No, you cannot because the compiler cannot understand which function version you intend to call when you call it as:

int i = 10;
int j = 20;
fn(i,j);

I misread, as fn(int& a,int& b) and fn(int a,int b) instead of fn(int& a,char& b) and fn(int a,int b).
Ofcourse you can. They have distinct types and hence qualify as valid overloaded functions.

Answer 2

To begin with, your concept is slightly incorrect.

i.e. Stack is not created with a function call. Rather each thread of execution has its own stack already. It is even there when a single main is called. However an ACTIVATION record is pushed on the stack when a function is called. And the same is popped when returning from a function.

So for

1. Stack is already there and an activation record is pushed on the stack for each function call. The variables live throughout the lifetime of the object.

2. If your function takes a pointer as argument (i.e. call by reference), there will be a pointer variable pushed on the stack which is passed the address of the original variable. The original variable remains intact and modifying its value via pointer would change the original variable.

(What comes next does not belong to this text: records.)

Relaxed structures: Ru2IrO6

In Ru2IrO6, every Ru atom was replaced by Mo or Ta. Each began in the structure of Ru2IrO6, and the atoms and the lattice relaxed within its symmetry.

Ru2IrO6 (P-3m1), relaxed in rMS-RPBEl (VASP):
{"group": "P-3m1", "cell": {"a": 3.465, "c": 8.318}, "sites": [["Ir", "1b", 0, 0, 0.5], ["O", "2c", 0, 0, 0.251], ["O", "2d", "1/3", "2/3", 0.4194], ["O", "2d", "1/3", "2/3", 0.9155], ["Ru", "2d", "1/3", "2/3", 0.1661]]}

Ru2IrO6 (P-3m1), relaxed in HSE06 (our DFT code):
{"group": "P-3m1", "cell": {"a": 3.427, "c": 8.178}, "sites": [["Ir", "1b", 0, 0, 0.5], ["O", "2c", 0, 0, 0.2511], ["O", "2d", "1/3", "2/3", 0.4197], ["O", "2d", "1/3", "2/3", 0.9148], ["Ru", "2d", "1/3", "2/3", 0.1666]]}

Ru2IrO6 (P-3m1), relaxed in LDA (SIESTA):
{"group": "P-3m1", "cell": {"a": 3.403, "c": 8.191}, "sites": [["Ir", "1b", 0, 0, 0.5], ["O", "2c", 0, 0, 0.2499], ["O", "2d", "1/3", "2/3", 0.4179], ["O", "2d", "1/3", "2/3", 0.9157], ["Ru", "2d", "1/3", "2/3", 0.1657]]}

Mo2IrO6 (P-3m1), spin-polarized, not the ground state, relaxed in PBEsol (our DFT code):
{"group": "P-3m1", "cell": {"a": 3.491, "c": 8.325}, "sites": [["Ir", "1b", 0, 0, 0.5], ["Mo", "2d", "1/3", "2/3", 0.1692], ["O", "2c", 0, 0, 0.2539], ["O", "2d", "1/3", "2/3", 0.4218], ["O", "2d", "1/3", "2/3", 0.9138]]}

Mo2IrO6 (P-3m1), spin-polarized, not the ground state, relaxed in rMS-RPBEl (VASP):
{"group": "P-3m1", "cell": {"a": 3.536, "c": 8.406}, "sites": [["Ir", "1b", 0, 0, 0.5], ["Mo", "2d", "1/3", "2/3", 0.17], ["O", "2c", 0, 0, 0.2542], ["O", "2d", "1/3", "2/3", 0.423], ["O", "2d", "1/3", "2/3", 0.9135]]}

Mo2IrO6 (P-3m1), spin-polarized, not the ground state, relaxed in HSE06 (our DFT code):
{"group": "P-3m1", "cell": {"a": 3.498, "c": 8.295}, "sites": [["Ir", "1b", 0, 0, 0.5], ["Mo", "2d", "1/3", "2/3", 0.1699], ["O", "2c", 0, 0, 0.2541], ["O", "2d", "1/3", "2/3", 0.4237], ["O", "2d", "1/3", "2/3", 0.9136]]}

Mo2IrO6 (P-3m1), spin-polarized, not the ground state, relaxed in LDA (SIESTA):
{"group": "P-3m1", "cell": {"a": 3.462, "c": 8.286}, "sites": [["Ir", "1b", 0, 0, 0.5], ["Mo", "2d", "1/3", "2/3", 0.1688], ["O", "2c", 0, 0, 0.254], ["O", "2d", "1/3", "2/3", 0.4213], ["O", "2d", "1/3", "2/3", 0.914]]}

Ta2IrO6 (P-3m1), unstable to distortion according to a learned potential, relaxed in PBEsol (our DFT code):
{"group": "P-3m1", "cell": {"a": 3.4, "c": 9.238}, "sites": [["Ir", "1b", 0, 0, 0.5], ["O", "2c", 0, 0, 0.2109], ["O", "2d", "1/3", "2/3", 0.4009], ["O", "2d", "1/3", "2/3", 0.9276], ["Ta", "2d", "1/3", "2/3", 0.1658]]}

Ta2IrO6 (P-3m1), unstable to distortion according to a learned potential, relaxed in rMS-RPBEl (VASP):
{"group": "P-3m1", "cell": {"a": 3.426, "c": 9.354}, "sites": [["Ir", "1b", 0, 0, 0.5], ["O", "2c", 0, 0, 0.2099], ["O", "2d", "1/3", "2/3", 0.3995], ["O", "2d", "1/3", "2/3", 0.9272], ["Ta", "2d", "1/3", "2/3", 0.1657]]}

Ta2IrO6 (P-3m1), unstable to distortion according to a learned potential, relaxed in HSE06 (our DFT code):
{"group": "P-3m1", "cell": {"a": 3.397, "c": 9.271}, "sites": [["Ir", "1b", 0, 0, 0.5], ["O", "2c", 0, 0, 0.2083], ["O", "2d", "1/3", "2/3", 0.4003], ["O", "2d", "1/3", "2/3", 0.9285], ["Ta", "2d", "1/3", "2/3", 0.1654]]}

Ta2IrO6 (P-3m1), unstable to distortion according to a learned potential, relaxed in LDA (SIESTA):
{"group": "P-3m1", "cell": {"a": 3.371, "c": 9.154}, "sites": [["Ir", "1b", 0, 0, 0.5], ["O", "2c", 0, 0, 0.2145], ["O", "2d", "1/3", "2/3", 0.4005], ["O", "2d", "1/3", "2/3", 0.9271], ["Ta", "2d", "1/3", "2/3", 0.1658]]}

Ta2IrO6 (P-3m1), held on the lattice of Ru2IrO6, relaxed in r2SCAN (our DFT code):
{"group": "P-3m1", "cell": {"a": 3.445, "c": 8.262}, "sites": [["Ir", "1b", 0, 0, 0.5], ["O", "2c", 0, 0, 0.197], ["O", "2d", "1/3", "2/3", 0.4063], ["O", "2d", "1/3", "2/3", 0.9195], ["Ta", "2d", "1/3", "2/3", 0.1656]]}

Ta2IrO6 (P-3m1), held on the lattice of Ru2IrO6, relaxed in PBEsol (our DFT code):
{"group": "P-3m1", "cell": {"a": 3.425, "c": 8.245}, "sites": [["Ir", "1b", 0, 0, 0.5], ["O", "2c", 0, 0, 0.2003], ["O", "2d", "1/3", "2/3", 0.4096], ["O", "2d", "1/3", "2/3", 0.9201], ["Ta", "2d", "1/3", "2/3", 0.1666]]}

Ta2IrO6 (P-3m1), held on the lattice of Ru2IrO6, relaxed in rMS-RPBEl (VASP):
{"group": "P-3m1", "cell": {"a": 3.465, "c": 8.318}, "sites": [["Ir", "1b", 0, 0, 0.5], ["O", "2c", 0, 0, 0.1969], ["O", "2d", "1/3", "2/3", 0.4073], ["O", "2d", "1/3", "2/3", 0.9195], ["Ta", "2d", "1/3", "2/3", 0.1658]]}

Ta2IrO6 (P-3m1), held on the lattice of Ru2IrO6, relaxed in HSE06 (our DFT code):
{"group": "P-3m1", "cell": {"a": 3.427, "c": 8.177}, "sites": [["Ir", "1b", 0, 0, 0.5], ["O", "2c", 0, 0, 0.1959], ["O", "2d", "1/3", "2/3", 0.4083], ["O", "2d", "1/3", "2/3", 0.9197], ["Ta", "2d", "1/3", "2/3", 0.166]]}

Ta2IrO6 (P-3m1), held on the lattice of Ru2IrO6, relaxed in LDA (SIESTA):
{"group": "P-3m1", "cell": {"a": 3.403, "c": 8.191}, "sites": [["Ir", "1b", 0, 0, 0.5], ["O", "2c", 0, 0, 0.2059], ["O", "2d", "1/3", "2/3", 0.4098], ["O", "2d", "1/3", "2/3", 0.9196], ["Ta", "2d", "1/3", "2/3", 0.1665]]}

3. You can only overload functions when their signatures are different. This means type, number or order of parameters. In the e.g. you quoted, it is not possible to differentiate whether a passed int is a variable or it is an address of a variable. Hence this overload won't work.

EDIT: Point 3 above has as slight mistake. The e.g. quoted in question has second parameter different and hence qualifies as valid overload. Note that the criteria is not just the name of data type (i.e. int vs. int * is also different types), but rather the fact that given an input value, compiler should be able to differentiate and chose which overloaded version to call.